Thursday, March 22, 2007

Boy talk

The other day Zach looked very seriouslly at me very matter of factly and said.
"Mom, when I get big I hope God lets me be a millionare."
When I asked him why, I don't think I was quit ready for the response, in fact it just melted my heart. This is what he told me.
"Because, I can build an orphange, and buy all the kids toys to play with, and be nice to them." I was so shocked, I was just about in tears. I told him that was a wonderful plan, and hoped it would happen someday.

I'll tell you what, just when I least expect it, my kids come up with something like that.

I thank God that all my boys have some much compassion for the hurting in this world. I know that all of them will grow up and be a help to many people.

Tuesday, March 13, 2007

Yucky post turned good

I started to blog a yucky blog, in my mind it was coming. It was all about how I can't handle the life I'm living. My children are a mess, I'm a mess, I started to wonder why in the world I have my children, I felt I was not doing a good job with them this evening.

Then I clicked onto Heather's Blog, and I hear the song, It Is Well. (thank you Heather, for the music, you know sometimes I just turn the volume off, because my house is so confusing, but not tonight the volume was on) Uhh! I thought to myself, or let me resart that, the Holy Spirit put my heart in check. It is well, whatever my lot, thou hast taught me to say, it is well with my soul. I had to say a quit repentance prayer, and then I need to apologize to my family. Wow, I'm just thankful that the Holy Spirit is still working in my life. I love moments like this. Not, the grippy bad part, but the part where I still feel the Holy Spirit at work in my life.

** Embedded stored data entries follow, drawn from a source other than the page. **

Computed values

[PBE+U] Eu₅BGe₃ (P6₃/mcm): lattice parameter a = 9.306 Å, c lattice constant = 6.763 Å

DFT results

| Formula | Space group | Case | Method | K_0 [GPa] |
|---|---|---|---|---|
| monoclinic CdZn3S3Se | Cm | in the unit cell of MgZn3S3Se | PET-OMAD-S+D3(BJ) (machine-learned potential) | 81 |
| AuPd2CoSn2 | P3m1 | - | PBEsol | 158 |
| Pt2Ag3 | I4/mmm | - | EAM (force field) | 150 |
| rhombohedral CdSiBr6 | R-3 | - | PET-MAD-S 1.6 (machine-learned potential) | 28 |
| monoclinic Hf2InTe4 | P2/m | - | PBEsol | 28 |
| LiMgBN2 | I-4m2 | - | PBEsol | 83 |
| tetragonal Pb4HgS3Se2 | I4mm | - | PET-OMat-S (machine-learned potential) | 37 |
| tetragonal Rh4AuMg3 | I4/mmm | - | PET-MAD-S 1.6 (machine-learned potential) | 146 |
| hexagonal CaPd3Si2 | P6/mmm | - | SevenNet-l3i5 (machine-learned potential) | 123 |
| trigonal Pd2AuCuSn4 | P-3m1 | in the unit cell of Co2AuCuSn4 | r²SCAN | 171 |
| orthorhombic MnAlB | Cmmm | - | MACE-MPA-0 (machine-learned potential) | 186 |
| rhombohedral Nb5C4N | R-3m | - | PBEsol | 320 |
| monoclinic MgZn3S3Se | Cm | - | PET-OMAD-S+D3(BJ) (machine-learned potential) | 71 |
| monoclinic Hf2Nb2Ge3 | C2/m | - | PET-MAD-S 1.6 (machine-learned potential) | 138 |
| tetragonal Pb3GeSe4 | I4/mmm | - | PBEsol | 56 |
| hexagonal Y3PdNiCuAl3 | P-6 | - | SevenNet-0 (machine-learned potential) | 87 |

DFT results

Calculations on an O atom (bonded to 2 In and 1 Zn; 3.75 Å from the defect) at interstitial H (charge -1; as H on metal; nearest metals Zn at 1.8 Å, Zn at 2.0 Å, Ga at 2.0 Å, Ga at 2.8 Å and Zn at 3.1 Å) in amorphous InGaZnO4 (cooled at 3 K/ps) with r²SCAN (remark: not checked against measurements; a learned potential made the glass; usually not the lowest form at this charge; without the cell's charged background, about 0.2 eV higher per unit of positive charge; with the core hole its sign may differ) yield an initial-state O 1s binding energy relative to the average for oxygen in the defect-free film of -0.71 eV and an O 1s binding energy shift in the initial-state approximation, relative to the same atom without the defect of -0.14 eV.
With r²SCAN, we obtain for an O atom (bonded to 2 Ga and 1 Zn; 2.96 Å from the defect) at an O vacancy holding one H (charge -1; as H on metal; the missing O was bonded to 3 Ga; nearest metals Ga at 1.9 Å, Ga at 1.9 Å, Ga at 2.3 Å, Zn at 3.2 Å and Ga at 3.3 Å) in amorphous Ga-Zn oxide (Ga:Zn = 2:1) (remark: not checked against measurements; a learned potential made the glass; metals trap two of the electrons, and in HSE06 such forms are almost never as stable as charge +1; without the cell's charged background, about 0.2 eV higher per unit of positive charge; with the core hole its sign may differ) an initial-state O 1s binding energy relative to the average for oxygen in the defect-free film of 0.21 eV and an O 1s binding energy shift in the initial-state approximation, relative to the same atom without the defect of 0.21 eV.
Calculations on an O atom (bonded to 1 In and 3 Zn; 3.25 Å from the defect) at interstitial H (charge -1; as a hydroxyl; nearest metals Ga at 2.3 Å, In at 2.7 Å, In at 2.7 Å, Zn at 3.1 Å and In at 3.2 Å) in amorphous InGaZnO_x (In/Ga/Zn molar ratio 3/1/2) with r²SCAN (remark: not checked against measurements; a learned potential made the glass; metals trap two of the electrons, and in HSE06 such forms are almost never as stable as charge +1; includes a lasting rearrangement of the glass; without the cell's charged background, about 0.2 eV higher per unit of positive charge; with the core hole its sign may differ) yield an initial-state O 1s binding energy relative to the average for oxygen in the defect-free film of 0.03 eV and an O 1s binding energy shift in the initial-state approximation, relative to the same atom without the defect of -0.33 eV.
With r²SCAN, we obtain for an O atom (bonded to 2 In and 1 Zn; to 2 In and 2 Zn without the defect; 2.68 Å from the defect) at an O vacancy (charge 0; the missing O was bonded to 1 In and 3 Zn; nearest metals In at 1.7 Å, Zn at 1.7 Å, Zn at 1.7 Å, Zn at 2.6 Å and Zn at 3.3 Å) in amorphous In-Zn oxide (In:Zn = 1:1) (remark: not checked against measurements; a learned potential made the glass; with the core hole its sign may differ) an initial-state O 1s binding energy relative to the average for oxygen in the defect-free film of -0.40 eV and an O 1s binding energy shift in the initial-state approximation, relative to the same atom without the defect of -0.40 eV.
With r²SCAN, we obtain for an O atom (bonded to 2 In and 2 Zn; 3.86 Å from the defect) at interstitial H (charge -1; as H on metal; nearest metals Zn at 1.7 Å, In at 1.9 Å, Zn at 3.2 Å, Ga at 3.3 Å and Ga at 3.3 Å) in amorphous InGaZnO_x (In/Ga/Zn molar ratio 1/1/2) (remark: not checked against measurements; a learned potential made the glass; usually not the lowest form at this charge; without the cell's charged background, about 0.2 eV higher per unit of positive charge; with the core hole its sign may differ) an initial-state O 1s binding energy relative to the average for oxygen in the defect-free film of -0.10 eV and an O 1s binding energy shift in the initial-state approximation, relative to the same atom without the defect of -0.01 eV.
Calculations on an O atom (bonded to 2 In and 2 Ga; 3.42 Å from the defect) at interstitial H (charge -1; as a hydroxyl; nearest metals In at 2.8 Å, In at 2.8 Å, In at 2.9 Å, In at 3.0 Å and In at 3.1 Å) in amorphous In-Ga-Zn oxide (In:Ga:Zn = 2:1:1) with r²SCAN (remark: not checked against measurements; a learned potential made the glass; it may ionize in a larger cell; metals trap two of the electrons, and in HSE06 such forms are almost never as stable as charge +1; includes a lasting rearrangement of the glass; without the cell's charged background, about 0.2 eV higher per unit of positive charge; with the core hole its sign may differ) yield an initial-state O 1s binding energy relative to the average for oxygen in the defect-free film of 0.65 eV and an O 1s binding energy shift in the initial-state approximation, relative to the same atom without the defect of -0.10 eV.
With r²SCAN, we obtain for an O atom (bonded to 1 In and 3 Zn; 2.63 Å from the defect) at an O vacancy (charge 0; the missing O was bonded to 1 In and 3 Zn; nearest metals In at 1.3 Å, Zn at 1.7 Å, Zn at 2.4 Å, Zn at 2.6 Å and Zn at 3.5 Å) in amorphous ternary oxide containing indium and zinc in a mole ratio of 1 to 2 (remark: not checked against measurements; a learned potential made the glass; with the core hole its sign may differ) an initial-state O 1s binding energy relative to the average for oxygen in the defect-free film of 0.36 eV and an O 1s binding energy shift in the initial-state approximation, relative to the same atom without the defect of 0.29 eV.
With r²SCAN, we obtain for an O atom (bonded to 3 In; 3.77 Å from the defect) at interstitial H (charge +1; as a hydroxyl; nearest metals Zn at 2.2 Å, In at 2.5 Å, In at 2.6 Å, In at 2.7 Å and In at 2.9 Å) in amorphous InGaZnO_x (In/Ga/Zn molar ratio 10/1/1) (remark: not checked against measurements; a learned potential made the glass; without the cell's charged background, about 0.2 eV higher per unit of positive charge; with the core hole its sign may differ) an initial-state O 1s binding energy relative to the average for oxygen in the defect-free film of -0.32 eV and an O 1s binding energy shift in the initial-state approximation, relative to the same atom without the defect of 0.11 eV.
Calculations on an O atom (bonded to 3 Ga; 2.79 Å from the defect) at an O vacancy (charge +2; the missing O was bonded to 1 In and 2 Ga; nearest metals In at 2.2 Å, Ga at 2.2 Å, Ga at 2.3 Å, In at 3.4 Å and Zn at 3.4 Å) in amorphous InGaZnO_x (In/Ga/Zn molar ratio 2/3/1) with r²SCAN (remark: not checked against measurements; a learned potential made the glass; without the cell's charged background, about 0.2 eV higher per unit of positive charge; with the core hole its sign may differ) yield an initial-state O 1s binding energy relative to the average for oxygen in the defect-free film of 0.32 eV and an O 1s binding energy shift in the initial-state approximation, relative to the same atom without the defect of 0.47 eV.
Calculations on an O atom (bonded to 1 In and 2 Ga; 1.79 Å from the defect) at an O vacancy (charge +2; the missing O was bonded to 1 In and 2 Ga; nearest metals In at 1.8 Å, Ga at 1.9 Å, Ga at 2.2 Å, Ga at 3.5 Å and Zn at 3.7 Å) in amorphous InGaZnO_x (In/Ga/Zn molar ratio 1/2/1) with r²SCAN (remark: not checked against measurements; a learned potential made the glass; includes a lasting rearrangement of the glass; without the cell's charged background, about 0.2 eV higher per unit of positive charge; with the core hole its sign may differ) yield an initial-state O 1s binding energy relative to the average for oxygen in the defect-free film of 0.11 eV and an O 1s binding energy shift in the initial-state approximation, relative to the same atom without the defect of 0.11 eV.
With r²SCAN, we obtain for an O atom (bonded to 3 In and 1 Zn; 2.64 Å from the defect) at interstitial H (charge -1; as H on metal; nearest metals In at 1.9 Å, Zn at 1.9 Å, Zn at 2.4 Å, In at 2.5 Å and Ga at 3.2 Å) in amorphous InGaZnO_x (In/Ga/Zn molar ratio 5/1/6) (remark: not checked against measurements; a learned potential made the glass; usually not the lowest form at this charge; without the cell's charged background, about 0.2 eV higher per unit of positive charge; with the core hole its sign may differ) an initial-state O 1s binding energy relative to the average for oxygen in the defect-free film of 0.16 eV and an O 1s binding energy shift in the initial-state approximation, relative to the same atom without the defect of 0.01 eV.
Calculations on an O atom (bonded to 1 In, 1 Ga and 2 Zn; 3.59 Å from the defect) at an O vacancy holding two H (charge 0; as two H on metals; the missing O was bonded to 1 In, 1 Ga and 2 Zn; nearest metals Ga at 1.8 Å, Zn at 1.8 Å, Zn at 2.5 Å, In at 2.9 Å and Zn at 3.5 Å) in amorphous InGaZnO_x (In/Ga/Zn molar ratio 1/3/6) with r²SCAN (remark: not checked against measurements; a learned potential made the glass; includes a lasting rearrangement of the glass; with the core hole its sign may differ) yield an initial-state O 1s binding energy relative to the average for oxygen in the defect-free film of 0.09 eV and an O 1s binding energy shift in the initial-state approximation, relative to the same atom without the defect of -0.13 eV.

Calculated properties

Q: What does r2SCAN give for rhombohedral LaBiO₃ (R3c)?
A: The bulk/shear modulus ratio is 2.48, the longitudinal wave speed cL is 3.02 km/s, the transverse sound velocity is 1.55 km/s, the average acoustic velocity is 1.73 km/s, the TD is 200 K and the minimum lattice thermal conductivity κ_min is 0.51 W/mK.

Q: What does r2SCAN give for cubic ordered Sr₀.₅Ca₀.₅Sn₂ (F-43m)?
A: The 5s orbital population per Sn atom (occupied states) is 1.6, the band center ε_5s − EF of occupied Sn states is -6.93 eV, the 5p orbital population per Sn atom (occupied states) is 2.9 and the band center ε_5p − EF of occupied Sn states is -3.02 eV.

Q: What does r2SCAN give for tetragonal LiTaO₃ (lithium tantalate) (P4mm)?
A: The lithium electric field gradient (Vzz) is 0.199 ×10²¹ V/m², the electric field gradient asymmetry η at the lithium nucleus is 0.00, the size of the Li NMR quadrupolar coupling CQ is 0.192 MHz, the Li NQR frequency ν_NQR (highest line) is 0.096 MHz, the tantalum electric field gradient (Vzz) is -1.07 ×10²¹ V/m² and the electric field gradient asymmetry η at the tantalum nucleus is 0.00.

Task: estimate the r2SCAN result for orthorhombic LaAuAl₂ (Cmcm).
Answer: 3p orbital population per Al atom (occupied states) 2.2 and band center ε_3p − EF of occupied Al states -3.01 eV

Task: estimate the r2SCAN result for triclinic CuMg₂TeO₆ (P1).
Answer: elastic tensor component C24 40.9 GPa, elastic tensor component C25 -4.9 GPa, elastic tensor component C26 1.9 GPa, elastic tensor component C34 30.0 GPa, elastic tensor component C35 -12.7 GPa and elastic tensor component C36 3.6 GPa

Q: What does r2SCAN give for tetragonal V₆FeCo (P4/mmm)?
A: The CIELAB lightness L* is 84, the color coordinate a* is 1, the CIELAB b* (+ yellow, − blue) is 2 and the CIELAB chroma is 2.

Q: What does r2SCAN+U give for CoPtIrO6 (P-31c)?
A: The formation energy per atom is -0.85 eV atom⁻¹.

Q: What does r2SCAN give for monoclinic FrTl₄F₅ (C2/m)?
A: The closest Tl–F contact distance is 2.53 angstrom and the closest Fr–F contact distance is 3.04 angstrom.

Task: estimate the r2SCAN result for Sr4PtZn3 (Pmm2).
Answer: N(EF) 0.67 per eV per atom

Task: estimate the r2SCAN result for tetragonal VRh₆Ga (P4/mmm).
Answer: Bader partial charge averaged over V sites 1.32 e, Bader partial charge averaged over Rh sites -0.33 e and Bader partial charge averaged over Ga sites 0.65 e

Task: estimate the r2SCAN result for tetragonal Hf₂MnRh (P4/mmm).
Answer: bulk modulus 186 GPa

Q: What does r2SCAN give for tetragonal Sc₄PdCu₃ (P4/mmm)?
A: The real relative permittivity (n² − k²) at 633 nm is -3.6 and the absorptive part ε2 of the complex permittivity for 633 nm light is 6.8.

Q: What does r2SCAN give for tetragonal Ti₂MnPtC (P4/mmm)?
A: The unscreened plasma frequency is 3.32 eV, the Fermi velocity vF (rms) is 2.63 ×10⁵ m/s, the λ × ρ0 is 14.2 ×10⁻¹⁶ Ω m², the minimum unscreened plasma frequency is 1.66 eV, the largest intraband plasma frequency is 3.89 eV and the best-axis ρλ is 10.7 ×10⁻¹⁶ Ω m².

Q: What does r2SCAN give for recoil-free γ-ray resonance absorption by tin-119 in alpha-CoSn₃?
A: The average Mössbauer isomer shift (IS) referenced to CaSnO₃ or SnO₂ is 2.18 mm/s.

Task: estimate the r2SCAN shifted to the HSE06 gap result for tetragonal AgPbF₄ (I4/mcm).
Answer: calculated onset energy in excess of the band gap Eg 0.11 eV, direct absorption onset at α = 10 μm⁻¹ 2.40 eV, direct contribution to the absorption coefficient at 589 nm 0.00 per μm and ideal solar cell efficiency for a 0.5 μm thick absorber with direct absorption only 17.7 %

Q: What does r2SCAN+rVV10 give for monoclinic Mg₂BeBr₆ (C2/c)?
A: The me* (DOS) is 0.36 m₀, the effective DOS Nc (T = 300 K) is 5.4e+18 cm^-3, the energy separation to the next conduction band is 0.89 eV, the mh is 4.1 m₀, the m*_DOS,h is 5.1 m₀ and the hole effective density of states (Nv) at room temperature is 2.9e+20 cm^-3.

Experimentally, CdTe (zincblende, F-43m) has a pressure slope of the gap of 80 meV/GPa (direct gap) and a bulk modulus of 42.4 GPa.
Task: estimate the r2SCAN+rVV10 result for CdTe (P42/mnm).
Answer: ∂Eg/∂p 71.4 meV/GPa, calculated derivative of the band gap with respect to ln V -2.68 eV, calculated derivative of the smallest direct gap with respect to ln V -2.68 eV and bulk modulus −V(∂P/∂V) 37.6 GPa

Q: What does r2SCAN give for Y4Ga3Al (Pmm2)?
A: The d(log moment)/d(log volume) is -0.23 and the bulk modulus −V(∂P/∂V) is 70.0 GPa.

Task: estimate the r2SCAN result for tetragonal Sr₂Pd₄ZnSn₃ (P-4m2).
Answer: formation energy per atom -0.71 eV atom⁻¹

Task: estimate the r2SCAN result for orthorhombic Sr₂MnReN₄ (Pmmn).
Answer: maximum ρλ over the transport axes 198 ×10⁻¹⁶ Ω m²

Task: estimate the r2SCAN result for orthorhombic TiCoNiRh (Pmmm).
Answer: interband contribution to ε2 at 0.5 eV 30, interband contribution to ε2 at 0.75 eV 22, interband contribution to ε2 at 1 eV 23, interband contribution to ε2 at 1.25 eV 25, interband contribution to ε2 at 1.5 eV 35 and interband contribution to ε2 at 2 eV 50

Task: estimate the r2SCAN shifted to the HSE06 gap result for monoclinic BaMg₂F₈ (C2/m).
Answer: principal refractive index at 589 nm (36° from a) 1.44, index of refraction for b-polarized light (589 nm) 1.49 and refractive index n for 589 nm light polarised at 35° to the c axis 1.65

Q: What does r2SCAN+U+rVV10 give for monoclinic NaMn₃Br₈ (C2/m)?
A: The Mn 3d PDOS at EF (states/eV/Mn atom) is 0.43 and the Br 4p PDOS at EF (states/eV/Br atom) is 0.56.

Q: What does r2SCAN give for Ni3Bi2Se2 (R-3m)?
A: The interband contribution to ε2 at 0.5 eV is 16, the interband contribution to ε2 at 0.75 eV is 27, the interband contribution to ε2 at 1 eV is 29, the interband contribution to ε2 at 1.25 eV is 25, the interband contribution to ε2 at 1.5 eV is 24 and the interband contribution to ε2 at 2 eV is 26.

Q: What does r2SCAN+U give for triclinic V₂O₃F₃ (P1)?
A: The elastic tensor component C24 is 19.3 GPa, the elastic tensor component C25 is -3.1 GPa, the elastic tensor component C26 is 2.2 GPa, the elastic tensor component C34 is -5.8 GPa, the elastic tensor component C35 is -4.3 GPa and the elastic tensor component C36 is -3.7 GPa.

Task: estimate the r2SCAN+U shifted to the HSE06 gap result for orthorhombic CaMnO₃ (calcium manganite) (Imma).
Answer: calculated onset energy in excess of the band gap Eg 0.32 eV, direct absorption onset at α = 10 μm⁻¹ 2.75 eV, direct contribution to the absorption coefficient at 589 nm 0.00 per μm and ideal solar cell efficiency for a 0.5 μm thick absorber with direct absorption only 8.7 %

Task: estimate the r2SCAN result for YRh5Sb2 (Immm).
Answer: yttrium electric field gradient (Vzz) 5.87 ×10²¹ V/m², electric field gradient asymmetry η at the yttrium nucleus 0.39, antimony electric field gradient (Vzz) 11.8 ×10²¹ V/m², electric field gradient asymmetry η at the antimony nucleus 0.76, size of the Sb NMR quadrupolar coupling CQ 155 MHz and Sb NQR frequency ν_NQR (highest line) 42.5 MHz

Q: What does r2SCAN give for tetragonal SrAg₃Ge (P4/nmm)?
A: The bulk modulus is 63 GPa.

Q: What does r2SCAN give for Gd2FeCo2 (Immm)?
A: The maximum ρλ over the transport axes is 24.1 ×10⁻¹⁶ Ω m² and the transport spin polarisation is -25 %.

Measurements on SrAg (Pnma) find a volume of 31.59 Å³/atom (diffraction).
Q: What does r2SCAN give for orthorhombic SrAg (Pnma)?
A: The cell volume per atom is 31.6 Å³/atom.

Task: estimate the r2SCAN result for monoclinic Sc₆Pd₂S (P2₁/c).
Answer: closest Sc–S contact distance 2.50 angstrom and closest Sc–Pd contact distance 2.67 angstrom

In the lab, TlBr (Pm-3m) shows a band gap of 2.63 eV (single crystal, luminescence excitation spectra).
Q: What does r2SCAN with spin–orbit coupling give for CsCl-type TlBr (Pm-3m)?
A: The r2SCAN band gap with spin-orbit coupling is 1.46 eV.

Well, that is all for now. I just wanted to say that for today. I've really got some good things from today to share at a later time. My husband and I are needing to talk about some things before it gets too late.

Pizza anyone?!


I made this fun pizza for treats for the boys Wednesday Night Bible Study class.
It is just this:
*Rice crispy treat crust
*frosting--tinted for sauce
*gummy savers--red for pepperoni and cut up *green for green peppers
*Chocolate covered peanuts--sausage
*Sweedish fish--anchovies
*chocolate sprinkles--seasoning
*white icing squeezed from baggie--cheese
The kids think this is pretty cool. Just thought I'd share my creation.

Thursday, March 08, 2007

I sit here almost in tears!

Yesterday at work we were all talking. Lisa, one of my co-workers was a manager at McDonalds, and is a very personable (is that a word?) person. Well, she was sharing how she learned in management training with McDonalds, that a good manager would know at least 3 personal things about each employee. Well, she asked me what I know about the people we were working with that day. Then she said, "here I'll tell you what I kow about you." Fine, I thought.
**Your husband used to be a Pastor
**Your had 2 different church buildings while he pastored.
**You have 3 boys.
**You are a good management person
**You are good at the office work
**Your kids are very important to you

She went on and on. They were all good things really. It was nice to hear some encouraging words. Then, later in the day I was thinking about what she'd said, and it hit me like a ton of bricks. She did not mention that she could see Christ in my life, or anything to that effect. It made me sad. It is my prayer that I can show Christ to my co workers, and I'm not doing a very good job of it.

Then last night at church we were continuing our video series from John Piper about fighting for joy. Well, he said something that was so awesome, and it is my prayer now. May we be like a tree with fruit that is so sweet that people would want to pick it and "taste and see" how sweet Christ is for themselves. (Okay, that was a poor rendering of that quote, but I hope you get what it means.)

Well, I must go to bed now. It is late and I have work in the am, and company coming in for the weekend.